EMC VMware's ESX 3.0 was released a bit more than three years ago. While ESX 2.5 was a solid virtualization platform, ESX 3.0 seemed to push server virtualization into the realm where a lot of small and large businesses alike could really sink their teeth into it. The new high-availability features in ESX 3.0 were a huge draw to many businesses seeking better uptime, and the refined centralized management offered by VirtualCenter 2.0 was compelling. Support for a wider set of hardware such as iSCSI SANs also allowed high-end functionality at a lower price.
Now that we're three years down the road, many of these initial adopters of ESX 3.0 are starting to replace their hosts with new ones and preparing to upgrade to vSphere 4.0. That seems to be leaving a lot of server admins staring at a stack of three-year-old virtualization hosts that aren't yet finished doing their jobs. Sure, they might not be quite fast enough to go the distance with increased production loads, and you might like to have some more performance headroom, but it's always a painful decision to turn off a bunch of expensive servers and not do anything with them.

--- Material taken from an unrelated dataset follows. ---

La$_2$Zn$_4$InAl$_3$ (P$\bar{4}$m2, No. 115) by r2SCAN meta-GGA => Re(ε) at 633 nm 2.3, absorptive part ε$_2$ of the complex permittivity for 633 nm light 27
Nb$_5$B$_2$S$_2$ (Cmce, No. 64) by r2SCAN meta-GGA => Re(ε) at 633 nm 2.8, absorptive part ε$_2$ of the complex permittivity for 633 nm light 20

Instead of tossing their old hosts in a Dumpster, many enterprises are opting to reuse them. Some turn them into development clusters to separate dev loads from production loads. Some make them available for testing and training. My favorite use is as the seed hardware for a warm site. Even if the old hardware can't run all your production resources at 100 percent resource availability, having some immediately available production capability in a production site failure scenario is better than none -- and it bridges the gap between the time of the disaster and the time that you can get replacement hardware on site.
Assuming that business continuity is important to your organization and you have multiple offices or a sufficiently large campus, building a warm site is a great use of your hardware. It certainly isn't free and there are a number of common pitfalls that you'll want to steer clear from, but it's definitely a worthy endeavor if downtime costs you money.

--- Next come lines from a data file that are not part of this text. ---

Computed values

Q: What does rev-vdW-DF2 give for an atomically thin sheet of WO2Cl2 (tungstyl chloride) (Pmc2_1, No. 26) (number of layers: 2)?
A: The mean distance to the closest neighbouring atom is 1.997 angstrom, the geometric thickness (center to center of the outermost atoms) is 12.62 angstrom and the mean spacing of neighbouring layers is 8.056 angstrom.

Q: What does GGA-PBE give for the (010) facet of ordered In0.5Ga0.5N (Cm, No. 8) (film 5.1 angstroms in thickness)?
A: The mean distance to the closest neighbouring atom is 1.968 angstrom, the distance between the top and bottom atomic planes of the slab is 3.661 angstrom and the minimum interatomic distance is 1.874 angstrom.

Q: What does PBE+D3(BJ) give for an atomically thin sheet of NbSSe (P6_3mc, No. 186) (number of layers: 4)?
A: The mean distance to the closest neighbouring atom is 2.507 angstrom, the geometric thickness (center to center of the outermost atoms) is 21.74 angstrom and the mean spacing of neighbouring layers is 6.163 angstrom.

Q: What does r2SCAN+D3(BJ) give for an atomically thin sheet of 3R-tungsten(IV) sulfide (number of layers: 3)?
A: The mean distance to the closest neighbouring atom is 2.405 angstrom, the geometric thickness (center to center of the outermost atoms) is 15.54 angstrom and the mean spacing of neighbouring layers is 6.208 angstrom.

Q: What does GGA-PBEsol give for the (11-20) facet of NiCu (P-6m2, No. 187) (film 6.2 angstroms in thickness)?
A: The mean distance to the closest neighbouring atom is 2.384 angstrom, the distance between the top and bottom atomic planes of the slab is 4.899 angstrom and the minimum interatomic distance is 2.327 angstrom.

Q: What does r²SCAN give for the (311) facet of PdAl2 (Fm-3m, No. 225) (film 3.6 angstroms in thickness)?
A: The mean distance to the closest neighbouring atom is 2.428 angstrom, the distance between the top and bottom atomic planes of the slab is 2.331 angstrom and the minimum interatomic distance is 2.392 angstrom.

Q: What does GGA-PBEsol give for the (11-20) facet of Au2Ag (P-3m1, No. 164) (film 4.3 angstroms in thickness)?
A: The mean distance to the closest neighbouring atom is 2.794 angstrom, the distance between the top and bottom atomic planes of the slab is 2.799 angstrom and the minimum interatomic distance is 2.765 angstrom.

Task: estimate the PBE+D3(BJ) result for an atomically thin sheet of ordered Zr0.5Ti0.5Se2 (P2/m, No. 10) (1L nanosheet).
Answer: mean distance to the closest neighbouring atom 2.591 angstrom, geometric thickness (center to center of the outermost atoms) 3.213 angstrom, length of lattice vector a 3.623 angstrom and b 6.274 angstrom

Task: estimate the GGA-PBEsol result for the (010) facet of PtPdGeSi (P2_1/m, No. 11) (film 5.4 angstroms in thickness).
Answer: mean distance to the closest neighbouring atom 2.393 angstrom, distance between the top and bottom atomic planes of the slab 3.620 angstrom and minimum interatomic distance 2.346 angstrom

Task: estimate the GGA-PBE result for the (100) surface of rutile SnO2 (P42/mnm) (14.5 Å film).
Answer: mean distance to the closest neighbouring atom 2.067 angstrom, distance between the top and bottom atomic planes of the slab 14.23 angstrom and minimum interatomic distance 2.026 angstrom

Task: estimate the GGA-PBE result for the (11-20) facet of LiCuSn2 (P-3m1, No. 164) (film 4.2 angstroms in thickness).
Answer: mean distance to the closest neighbouring atom 2.581 angstrom, distance between the top and bottom atomic planes of the slab 2.616 angstrom and minimum interatomic distance 2.523 angstrom

Q: What does rev-vdW-DF2 give for an atomically thin sheet of α-stannous selenide (number of layers: 4)?
A: The mean distance to the closest neighbouring atom is 2.763 angstrom, the geometric thickness (center to center of the outermost atoms) is 20.42 angstrom and the mean spacing of neighbouring layers is 5.829 angstrom.

Task: estimate the r²SCAN result for the (100) facet of Mg2Cd2HgTeSe4 (C2, No. 5) (film 14.5 angstroms in thickness).
Answer: mean distance to the closest neighbouring atom 2.548 angstrom and distance between the top and bottom atomic planes of the slab 14.32 angstrom

Q: What does GGA-PBEsol give for the (11-20) surface of Si5CGe4 (R3m) (7.5 Å film)?
A: The mean distance to the closest neighbouring atom is 2.226 angstrom, the distance between the top and bottom atomic planes of the slab is 6.997 angstrom and the minimum interatomic distance is 1.803 angstrom.

Q: What does PBE+D3(BJ) give for a sheet of Ti2S3Se (Cm) (1 layer)?
A: The mean distance to the closest neighbouring atom is 2.426 angstrom, the geometric thickness (center to center of the outermost atoms) is 3.167 angstrom, the length of lattice vector a is 3.339 angstrom and the b is 5.783 angstrom.

Task: estimate the GGA-PBE result for the (110) facet of NaCl (common salt) (film 12.1 angstroms in thickness).
Answer: mean distance to the closest neighbouring atom 2.765 angstrom, distance between the top and bottom atomic planes of the slab 10.10 angstrom and minimum interatomic distance 2.712 angstrom

Task: estimate the GGA-PBE result for the (100) facet of AgCuIn4 (I422, No. 97) (film 10.3 angstroms in thickness).
Answer: mean distance to the closest neighbouring atom 2.778 angstrom, distance between the top and bottom atomic planes of the slab 8.811 angstrom and minimum interatomic distance 2.736 angstrom

Task: estimate the PBE+D3(BJ) result for an atomically thin sheet of As2Se3 (diarsenic triselenide) (P2_1/c, No. 14) (1L nanosheet).
Answer: mean distance to the closest neighbouring atom 2.416 angstrom, geometric thickness (center to center of the outermost atoms) 2.973 angstrom, length of lattice vector a 4.188 angstrom and b 12.07 angstrom

Q: What does r²SCAN give for the (11-20) facet of HfZrTiN3 (P3m1, No. 156) (film 9.4 angstroms in thickness)?
A: The mean distance to the closest neighbouring atom is 2.119 angstrom, the distance between the top and bottom atomic planes of the slab is 7.850 angstrom and the minimum interatomic distance is 1.985 angstrom.

Q: What does GGA-PBEsol give for the (010) facet of ordered GaAs0.75Sb0.25 (Cm, No. 8) (film 6.1 angstroms in thickness)?
A: The mean distance to the closest neighbouring atom is 2.472 angstrom, the distance between the top and bottom atomic planes of the slab is 4.829 angstrom and the minimum interatomic distance is 2.421 angstrom.

Q: What does GGA-PBE give for the (001) surface of CoFe (Imma) (8.1 Å film)?
A: The mean distance to the closest neighbouring atom is 2.417 angstrom, the distance between the top and bottom atomic planes of the slab is 6.103 angstrom and the minimum interatomic distance is 2.375 angstrom.

Task: estimate the GGA-PBEsol result for the (001) facet of trirutile-type magnesium ditantalate (film 18.4 angstroms in thickness).
Answer: mean distance to the closest neighbouring atom 1.940 angstrom, distance between the top and bottom atomic planes of the slab 17.66 angstrom and minimum interatomic distance 1.852 angstrom

Task: estimate the GGA-PBEsol result for the (110) facet of ordered Ge0.5Si0.5O2 (I4_1md, No. 109) (film 4.3 angstroms in thickness).
Answer: mean distance to the closest neighbouring atom 1.744 angstrom, distance between the top and bottom atomic planes of the slab 4.021 angstrom and minimum interatomic distance 1.708 angstrom

Task: estimate the GGA-PBE result for the (101) surface of PdPb2 (I4/mcm) (9.1 Å film).
Answer: mean distance to the closest neighbouring atom 2.880 angstrom, distance between the top and bottom atomic planes of the slab 7.322 angstrom and minimum interatomic distance 2.794 angstrom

Step 1: Define the service level
First, you need to define the level of service you want to grant with your warm site. Do you want to protect all of your machines or just a subset? How quickly do you want to be able to recover (RTO)? How old can your data be when you do recover (RPO)? Your answers to these questions may change as you work through the design process and start attaching price tags to varying levels of service, but you should never let what you can afford directly drive what you provide.

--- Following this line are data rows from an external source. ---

Simulation summary

In experiments on unstrained Te (trigonal, P3121), the highest zone-centre phonon is 140 cm⁻¹ (300 K, Raman scattering). Within SevenNet-0+D3(BJ) (machine-learned potential), trigonal Te (P3121) (+1% biaxial strain in the (10-10) plane) (remark: doubtful; without LO-TO splitting) is found to have an ω_max(Γ) of 123 cm-1.
Within PBE+rVV10L, Ta2O5 (tantalum(V) oxide) (Cmmm, no. 65) (+1% equibiaxial strain in (100), other strain components zero) is found to have a hole eff. mass (directional harmonic avg.) of 2.212 m_0.
Within PET-OMAD-S (machine-learned potential), a 2D form of TlBr (thallous bromide) (ε_biax = +3.2% in plane) is found to have a lowest optical-branch frequency at the BZ center (negative for an imaginary mode) of 20.51 cm-1.
Within PBEsol, Ag2MgS4Si (I-4, no. 82) ((001) biaxial strain, ε = +3%) is found to have a lattice parameter along the a axis of 5.774 Å, a c-axis length of 10.24 Å, a calculated density of 3.854 g/cm³, an average nearest-neighbor distance of 2.283 Å, a shortest Mg nearest-neighbour distance of 2.447 Å and a longest center-to-vertex distance in the Mg coordination polyhedron of 2.447 Å.
Experimentally, AlC3Nb4 (P63/mmc) has a = 3.13, c = 24.121 Å (powder, X-ray diffraction) and a density of 7.09 g/cm³ (413 MAX phase, theoretical density from lattice parameters). Within PBE, AlC3Nb4 (P6_3/mmc, no. 194) is found to have a lattice parameter along the a axis of 3.146 Å, a c-axis length of 24.29 Å, a calculated density of 6.935 g/cm³, an average nearest-neighbor distance of 2.285 Å, a shortest C nearest-neighbour distance of 2.165 Å and a longest center-to-vertex distance in the C coordination polyhedron of 2.256 Å.
Within HSE06@PBE, a 2D form of Ga6SSe2Te3 (remark: doubtful) is found to have an ionization potential (IP) of 5.96 eV.
Within PBE+SOC, CGePb2 (R3m, no. 160) (lattice fixed to that of Sn2CGe) is found to have an electronic density of states near the Fermi level (within about 0.2 eV) of 0.206 states/eV per atom and an average Fermi velocity of 4.838 10⁵ m/s.
In experiments on SSeSi (phase not stated), the density is 2.67 g/cm³ (orthorhombic, shock-synthesised, X-ray density). SSeSi (P3m1, no. 156) was studied in PBE+D3(BJ), where its calculated density equals 3.984 g/cm³, its average nearest-neighbor distance equals 2.375 Å, its lattice parameter along the a axis equals 3.376 Å, its c-axis length equals 5.875 Å and its average Si-site bond length (6 nearest neighbors) equals 2.389 Å.
Within MACE-MPA-0 (machine-learned potential), Mo3N4Nb (P-6m2, no. 187) (P-6m2 ordered phase, 6% dissimilar pairs) is found to have an energy relative to the P-3m1 ordering of -2.822 meV/atom.
Within r2SCAN, As3Ga7InP5 (Cm, no. 8) (remark: doubtful: it includes the strain energy of another functional's geometry) is found to have an enthalpy of formation of -0.46 eV/atom.
Within PBE, a 2D form of As2Se3 (arsenic(III) selenide) is found to have a conduction band minimum below the vacuum level of 4.74 eV.
Within PBEsol, AuAlO2 (R-3m) (at 3 GPa) (remark: doubtful) is found to have an electronic density of states near the Fermi level (within about 0.2 eV) of 0.053 states/eV per atom.
Sr2ZrHfO6 (Fm-3m) was studied in HSE06@PBE, where its theoretical Eg (direct) equals 5.393 eV.
Measurements on CsPbI3 (Pnma) find a volume of 44.39 Å³/atom (293 K, diffraction). CsPbI3 (caesium lead iodide) (Pm-3m, no. 221) was studied in PBEsol, where its mean atomic volume equals 48.5 Å³ per atom.
monoclinic barium bismuthate (C2/m, no. 12) (+2.4% equibiaxial strain in (010), other strain components zero) was studied in r2SCAN, where its strain energy equals 14.94 meV/atom and its mean in-plane stress σ∥ (positive = tensile) equals 6.011 GPa.
C3Hf4N (Cmmm, no. 65) (uniaxial [100] strain of +3%, laterally clamped) was studied in PBEsol, where its electronic density of states near the Fermi level (within about 0.2 eV) equals 0.170 states/eV per atom and its σ_uniaxial (tensile > 0) equals 14.62 GPa.
In3AlAs4 (P1) (Cm order with 42% unlike pairs) was studied in LDA, where its mean atomic volume equals 26.1 Å³ per atom.
C6Si5Sn (C2, no. 5) was studied in GFN1-xTB (tight binding), where its mean atomic volume equals 11.5 Å³ per atom.
AlGa2InO6 (Cm, no. 8) (+2% equibiaxial strain in (010), other strain components zero) was studied in PBE, where its electron band mass equals 0.24 m_0.
Within PBE, rock-salt lithium bromide (Fm-3m, no. 225) (external pressure of 1 GPa) is found to have an electron band mass of 0.34 m_0.
Within PBE+D3(BJ), a 2D form of GaN (gallium(III) nitride) (remark: without LO-TO splitting) is found to have an ω_max(Γ) of 755 cm-1.
Within PBEsol, CoNi4Pt3Si8 (Cm, no. 8) is found to have a mean atomic volume of 12.9 Å³ per atom.
Mg4SeTe3 (P3m1, no. 156) ((0001) biaxial strain, ε = -0.75%) was studied in PBE, where its low-frequency dielectric constant equals 8.0.
When C (phase not stated) is measured, the density is 2.25 g/cm³. Within rev-vdW-DF2, C (carbon) (R-3m, no. 166) (relaxed from R-3m polymorph 1) is found to have a lattice parameter along the a axis of 2.465 Å, a c-axis length of 20.55 Å, a calculated density of 2.213 g/cm³, an average nearest-neighbor distance of 1.423 Å and a smallest separation between any carbon atom and another atom of 1.423 Å.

It may be that, to be useful, a warm site would cost more than you can currently afford to spend on it. In that case it's better to save your pennies and do it correctly than to implement something that won't accomplish your organization's goals.
Step 2: Assess your SAN situation for replication options
The SAN is the first piece of hardware that needs to be looked at, as it tends to be the most expensive. If possible, using asynchronous SAN-to-SAN replication is the best way to implement a warm site. Depending on the SAN platform in use, such replication might simply be impossible or uneconomical.